Even more amazing was a driver who I started chatting with outside a bar where we were watching the World Cup with some great girls we met from Yale (actually on their way to Beijing for the Duke in China program—it’s a small world!). I invited the driver to come have a beer with us and asked him about what it was like during the regime, and he just began to talk. Both of his parents were taken to Toul Sleng and murdered. He was sent to live with his grandmother and the two of them also fled to the Thai border. The Khmer Rouge came and his siblings ended up being captured and killed as well, but he managed to escape, and was finally able to get back to the city when the Vietnamese Occupation began. He saved up to buy a tuk-tuk and now drives most of the day and night, working 16 or more hours a day. He said he takes tourists to the prison and killing fields all the time, but he cannot ever go in. He wasn’t afraid at all to tell us how much he hated the current Prime Minister and told all sorts of stories of the corruption. If only there was a way for these passionate, intelligent individuals to have a say in running the government—there would be a possibility for change!
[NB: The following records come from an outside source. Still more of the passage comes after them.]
Computed values

* HfZr3O8 (P-4m2, No. 115): r2SCAN meta-GGA theoretical band gap 4.68 eV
Simulation summary

When SrZn₂ (P4/nmm) (with the lattice vectors of SrAl₂) is calculated with HSE, the density of states N(E) averaged over approximately EF ± 0.2 eV is 0.541 states/eV per atom.
When Ta₂Au₃ (P4/nmm) is calculated with vdW-DF2, the density of states N(E) averaged over approximately EF ± 0.2 eV is 0.789 states/eV per atom.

DFT results

Task: estimate the r2SCAN with spin-orbit coupling result for LiGdHg10Se4S8 [P1] (spins: c).
Answer: energy gap at the r²SCAN level with spin–orbit interaction 0.24 eV

Q: What does r2SCAN with spin-orbit coupling give for Cs1 Lu2 Na1 Te4 [No. 194]?
A: The energy gap at the r²SCAN level with spin–orbit interaction is 1.27 eV.

Task: estimate the r2SCAN with spin-orbit coupling result for Bi1 Sb1 Te3 [No. 10].
Answer: energy gap at the r²SCAN level with spin–orbit interaction 0.10 eV

Task: estimate the r2SCAN with spin-orbit coupling result for B2 F8 Hg3 S2 [No. 82].
Answer: energy gap at the r²SCAN level with spin–orbit interaction 0.88 eV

Calculated properties

Bi2ZnPtO6 (P2_1/c, No. 14) / r²SCAN / splitting of the top two valence bands 0.00 eV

Task: estimate the r²SCAN result for monoclinic Mg2CrTaN4 [P2/m, #10].
Answer: B0 214 GPa

Q: What does r²SCAN give for SrMg8Pd4 [I4/mmm]?
A: The B0 is 66 GPa.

At the LDA level, tetragonal AgPb in P4/mmm (1/1 SL) shows a ρ0 × λ (∥ c) of 10.22 10⁻¹⁶ Ω m².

Computed values

Calculations on Cr$_{4}$GeC$_{2}$As (space group P-6m2) with MACE-MPA-0 (machine-learned potential) yield a shear modulus (Hill average) of 52.45 GPa, a Young's modulus (Hill average) of 141.3 GPa, an elastic constant C11 of 245.7 GPa, an elastic constant C12 of 100.6 GPa, an elastic constant C13 of 113.7 GPa and an elastic constant C33 of 242.8 GPa.
Calculations on FeRbO$_{6}$I (space group P312) with MACE-MPA-0 (machine-learned potential) yield a shear modulus (Hill average) of 16.29 GPa, a Young's modulus (Hill average) of 42.59 GPa, an elastic constant C11 of 100.4 GPa, an elastic constant C12 of 44.45 GPa, an elastic constant C13 of 14.33 GPa and an elastic constant C33 of 37.73 GPa.
With MEAM (force field), we obtain for Ni2MnFe (space group Pmm2) a shear modulus (Hill average) of 66.19 GPa, a Young's modulus (Hill average) of 175.7 GPa, a highest zone-centre vibration of the computed cell of 281.5 cm⁻¹, an energy relative to the Pmmm order of -4.385 meV/atom, a Poisson's ratio (Hill average) of 0.327 and a longitudinal speed of sound in a polycrystal of 5.612 km/s.
Calculations on Fe2CoPd3 (space group P2/m) with EAM (force field) yield a shear modulus (Hill average) of 57.61 GPa, a Young's modulus (Hill average) of 156.4 GPa, a Poisson's ratio (Hill average) of 0.357, a longitudinal speed of sound in a polycrystal of 5.042 km/s, a transverse speed of sound in a polycrystal of 2.375 km/s and an elastic Debye temperature of 336.1 K.
With optB88-vdW, we obtain for La$_{2}$RbCsO$_{4}$ (space group P-6m2) a shear modulus (Hill average) of 35.14 GPa, a Young's modulus (Hill average) of 90.61 GPa, an elastic constant C11 of 153.6 GPa, an elastic constant C12 of 56.60 GPa and an elastic constant C13 of 32.23 GPa.
Calculations on AgCu2Sb4 (space group R-3m) with PBEsol yield a shear modulus (Hill average) of 11.41 GPa, a Young's modulus (Hill average) of 32.64 GPa, an elastic constant C11 of 97.77 GPa, an elastic constant C12 of 69.37 GPa, an elastic constant C13 of 72.95 GPa and an elastic constant C33 of 84.04 GPa.
Calculations on Ti2FeIr2CuGa2 (space group P-4m2) with MACE-MPA-0 (machine-learned potential) yield a shear modulus (Hill average) of 54.06 GPa, a Young's modulus (Hill average) of 149.0 GPa, an elastic constant C11 of 322.5 GPa, an elastic constant C12 of 102.6 GPa, an elastic constant C13 of 178.8 GPa and an elastic constant C33 of 265.1 GPa.
Calculations on Al$_{3}$CoW$_{2}$ (space group R-3m) with SevenNet-l3i5 (machine-learned potential) yield a shear modulus (Hill average) of 92.88 GPa, a Young's modulus (Hill average) of 247.6 GPa, an elastic constant C11 of 347.0 GPa, an elastic constant C12 of 187.0 GPa, an elastic constant C13 of 174.5 GPa and an elastic constant C33 of 472.6 GPa.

The night ended with us all embracing our new friend (and us planning to meet the Yale girls again in Vietnam the next day), and so concluded our last night in Cambodia. I have written on and on about this country, but I have never been so captivated in my life. The history is more terrible than anything I could ever have dreamed of as the country as been passed around like yesterday’s scraps for centuries. There are such absolute extremes of rich and grinding, hopeless poor. Yet, the people are all so ebullient and have such a grateful, humble outlook on life. Further, never have I met a group so willing to share their darkest life stories to complete strangers, and conveniently many speak such good English. English really is considered the way out and the golden key for jobs and success, so everyone works so hard to learn it. There is huge potential for development here if only the corruption could end. The country is rich in resources and full of citizens who are so committed to their education and improvement. I think in ten years Cambodia will have found the answer and have got on the same train that Japan, China, and now Vietnam have found. I want to watch and be a part of this process and maybe even do something to help it along. These past five days in Cambodia have sparked so many questions and lit up so many possibilities, and I cannot wait to return.